Starting with a simple question Under the guidance of Prof. Linga Reddy Cenkeramaddi, I spent my project period trying to answer a question: automatic detection of vehicles based on sound. This blog is regarding the students in innovation projects.
Can a machine listen to traffic and tell which vehicle is passing by, using sound
alone? I worked on the Melaudis_vehicles dataset. It contains real recordings of six classes: bicycle, motorcycle, truck, tram, car, and bus. The catch: the dataset is strongly imbalanced (for example, many more cars than trams), so a naive model quickly learns to “love” the majority classes and ignore the rest.
My goal was to go beyond that and build a deep learning system that actually listens carefully to all six classes, bicycle, motorcycle, truck, tram, car, and bus.
Turning sound into pictures the model can “see” Many researchers have already shown that audio can be turned into images and fed to convolutional neural networks. Inspired by that work, I created time-frequency images from the raw waveforms and then pushed the idea further for this dataset.

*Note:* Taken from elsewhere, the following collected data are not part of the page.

Calculated properties

Compound; Symmetry; System; Method; Calculated electronic band gap [eV]; measured
CrB-type nickel monoboride; -; at a pressure of 6 GPa; LDA (VWN); 0.00; NiB (Cmcm) at ambient pressure: band gap = 0 eV (metallic, no gap)
beryllium oxide; P42/mnm, tetragonal; shear strain of +0.75% between the [100] and [001] directions; HSE06; 9.10; unstrained BeO (P63mc): band gap = 10.6 eV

* BiAl2Se5 (P-1, #2): r²SCAN+rVV10 atomic volume 28.5 A^3/atom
Calculated properties

Compound	Symmetry	System	experiment	Functional	Remark	Result
AlSi3C3N	P3m1, No. 156	(11-20) surface	-	DFT-r2SCAN	-	surface energy per unit area 2.89 J/m2
K2Tc(BO3)2	R-3m, No. 166	-	-	DFT-r2SCAN	-	computed band-gap energy 1.53 eV
Mo3Co4ZnGe4	I-42m, No. 121	(1 0 2) surface, no spin	-	r2SCAN+rVV10	-	surface energy per unit area 2.65 J/m2
Cu2O(NO3)F	Fdd2, No. 43	(0 1 1) surface	-	r2SCAN+rVV10	may be polar	surface energy per unit area 0.42 J/m2
scandium sesquioxide (Sc2O3)	Pbcn, No. 60	no spin	Sc2O3 (Ia-3): band gap 5.9 eV (single crystal)	DFT-r2SCAN	-	computed lowest direct bandgap 4.19 eV
Ge3MoSe6	P1, No. 1	-	-	r2SCAN+rVV10	-	mean atomic volume 25.2 A^3/atom
Y4MnN5	C2/m, No. 12	-	-	DFT-r2SCAN	-	crystallographic density D_x 5.91 g/cc; energy relative to competing phases 11 meV/atom; cohesive energy per atom 6.04 eV atom⁻¹
CdGaAsO	P63mc, No. 186	-	-	r2SCAN+rVV10	-	mean atomic volume 17.7 A^3/atom
SrTi2H6	P21/c	-	-	r2SCAN+rVV10	-	mean atomic volume 10.0 A^3/atom
Pd5As3	P4/ncc	-	-	r2SCAN+rVV10	-	mean atomic volume 15.7 A^3/atom
ZrSi2O6	P-31m, No. 162	(21-31) surface	-	DFT-r2SCAN	-	surface energy per unit area 1.59 J/m2
FeInO3	P63mc	-	-	r2SCAN+U	-	computed band-gap energy 2.04 eV
Hf3NbC4	R-3m	-	-	DFT-r2SCAN	-	magnetization M 0.00 Bohr magnetons per atom
NbWMn6	Cm, No. 8	-	-	DFT-r2SCAN	-	crystallographic density D_x 9.33 g/cc; energy relative to competing phases 111 meV/atom; cohesive energy per atom 4.13 eV atom⁻¹; electronic density of states at the Fermi level N(E_F) 0.81 per eV per atom
W2Mo2Mn	R-3m, No. 166	-	-	DFT-r2SCAN	-	mean atomic volume 15.4 A^3/atom
SrMgPF	P-3m1, No. 164	-	-	DFT-r2SCAN	-	ΔE_f -2.30 eV atom⁻¹
Cr2VO6	P42/mnm	-	-	r2SCAN+U	-	ΔE_f -2.23 eV atom⁻¹
vanadyl arsenate (VO(AsO4))	Pnma, No. 62	reaction: release_O2	-	the RPA on a reaction (on r2SCAN's orbitals)	-	RPA O2 release energy 2.90 eV per molecule
AlZrF7	P21/c, No. 14	no spin	-	r2SCAN+U+rVV10	-	computed lowest direct bandgap 6.51 eV
BaNiC	I4/mmm	-	-	DFT-r2SCAN	the magnetic order is undecided	maximum local moment m_max 0.07 μ_B; magnetic polarization J 0.02 T; Fermi-level spin polarization magnitude 31 %; energy gain of the FM state over the most stable alternative spin configuration 1 meV per magnetic atom
Cu2Fe2WS5	P21/c, No. 14	-	-	r2SCAN+rVV10	-	magnetization M 0.00 Bohr magnetons per atom
Mn2FeRe2F15	Cc, No. 9	-	-	r2SCAN+U	-	weak ferromagnetic magnetization μ_0M 36.7 mT
SrCa2BiN3	C2/m, No. 12	-	-	DFT-r2SCAN	-	ΔE_f -0.83 eV atom⁻¹
CuMnSBr	Pmn21, No. 31	-	-	r2SCAN+U+rVV10	-	B_0 53 GPa
MnRuSi	P-62m, No. 189	(30-32) surface	-	DFT-r2SCAN	-	surface energy per unit area 2.10 J/m2
Na4RuO4	I4/m, No. 87	-	-	DFT-r2SCAN	-	mean atomic volume 13.6 A^3/atom
MgFe3Cu2Al4	P4/mmm, No. 123	double counting: fixed, bands: pbesol, kelvin: 600	-	PBEsol+DMFT at 600 K with a fixed double counting, paramagnetic	-	computed paramagnetic-phase band gap from dynamical mean-field theory 0.0 eV; mass enhancement m*/m from DFT+DMFT 1.62; linear specific-heat coefficient γ (DMFT, per f.u.) 38.7 mJ/(mol K²); max. long-lived local moment m_z (DMFT, PM phase) 0.73 μ_B; maximum DMFT instantaneous local moment √⟨m_z²⟩ 1.77 μ_B
Sc4Mg3Ag3	Cmmm	-	-	DFT-r2SCAN	-	mean atomic volume 20.8 A^3/atom
NiMn2Te4	P21/c, No. 14	-	-	DFT-HSE06	-	computed band-gap energy 1.67 eV
CoGeS3	P42/mnm	-	-	DFT-r2SCAN	-	maximum local moment m_max 2.20 μ_B; magnetic polarization J 0.00 T; energy gain of the FM state over the most stable alternative spin configuration -138 meV per magnetic atom
BiNi2AlO6	P21	-	-	r2SCAN+U+rVV10	-	mean atomic volume 11.0 A^3/atom
NiZr2O5	P21/c, No. 14	-	-	r2SCAN+U	-	computed lowest direct bandgap 3.53 eV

Computed values

| formula | symmetry | system | functional | theoretical band gap [eV] | observed |
|---|---|---|---|---|---|
| B1 lithium chloride | - | under biaxial strain of -1% in the (001) plane | HSE | 8.03 | unstrained LiCl (NaCl structure, Fm-3m): band gap = 9.4 eV |
| rhombohedral MgGaInO₄ | R3m | - | WC | 2.03 | - |
| NiCu4Al2 | R3m | +2.25% biaxial strain in the (0001) plane | GGA-PBE | 0.00 | - |
| monoclinic Ga₄CaO₇ | C2/c | uniaxial strain ∥ [001]: -3% | PBE+D3 | 2.38 | - |
| monoclinic Sn₂Ge₂SSe₃ | Pm | at p = 2 GPa | PW91 | 0.33 | - |
| chalcopyrite SnCdSb₂ | - | under biaxial strain of -1.5% in the (001) plane | GGA-PBEsol | 0.00 | - |
| rhombohedral Hg₂AsF | R3m | at p = 4 GPa | GGA-PBE | 0.00 | - |
| tetragonal ZnFe₂LiAs₂ | P4mm | uniaxial strain ∥ [001]: +2% | GGA-PBEsol | 0.00 | - |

O-precovered Ru(10-15) (8.9 × 10¹⁴ O cm⁻²): O2* → 2 O*, A = 1.35 nm² by optB88-vdW//rev-vdW-DF2 (remark: not checked against measurements; the layer rearranges into a higher form than its reference, and a lower one may exist; the search may have missed a lower arrangement of the layer) -> ΔE_rxn (species adsorbed separately) -1.96 eV
CHNH2(a) → CNH2(a) + H(a) on the Mo(111) facet by RPBE//rev-vdW-DF2 (remark: not checked against measurements) -> ΔE_rxn (species adsorbed separately) -0.53 eV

Instead of only using the traditional Short-Time Fourier Transform (STFT), I systematically compared several transforms and focused on the Wavelet Synchrosqueezed Transform (WSST). WSST gave much sharper and more structured patterns for our vehicle sounds than STFT.
When I trained models on WSST images, they clearly outperformed an STFT-based baseline. Choosing, testing, and validating WSST as the front end was the first major design decision in my pipeline.
Designing the custom hybrid model:
The second big step was designing the model and loss function myself, building on ideas from recent research but tailoring them to this problem.
I implemented a hybrid CNN–BiGRU architecture in PyTorch:
• A convolutional neural network (CNN) extracts local visual features from the WSST
images.
• A bidirectional GRU then learns how those features evolve, treating the spectrogram like a sequence.
• On top, I added a cosine classifier head with a customized LDAM + DRW loss to
fight the imbalance between bicycle, motorcycle, truck, tram, car, and bus.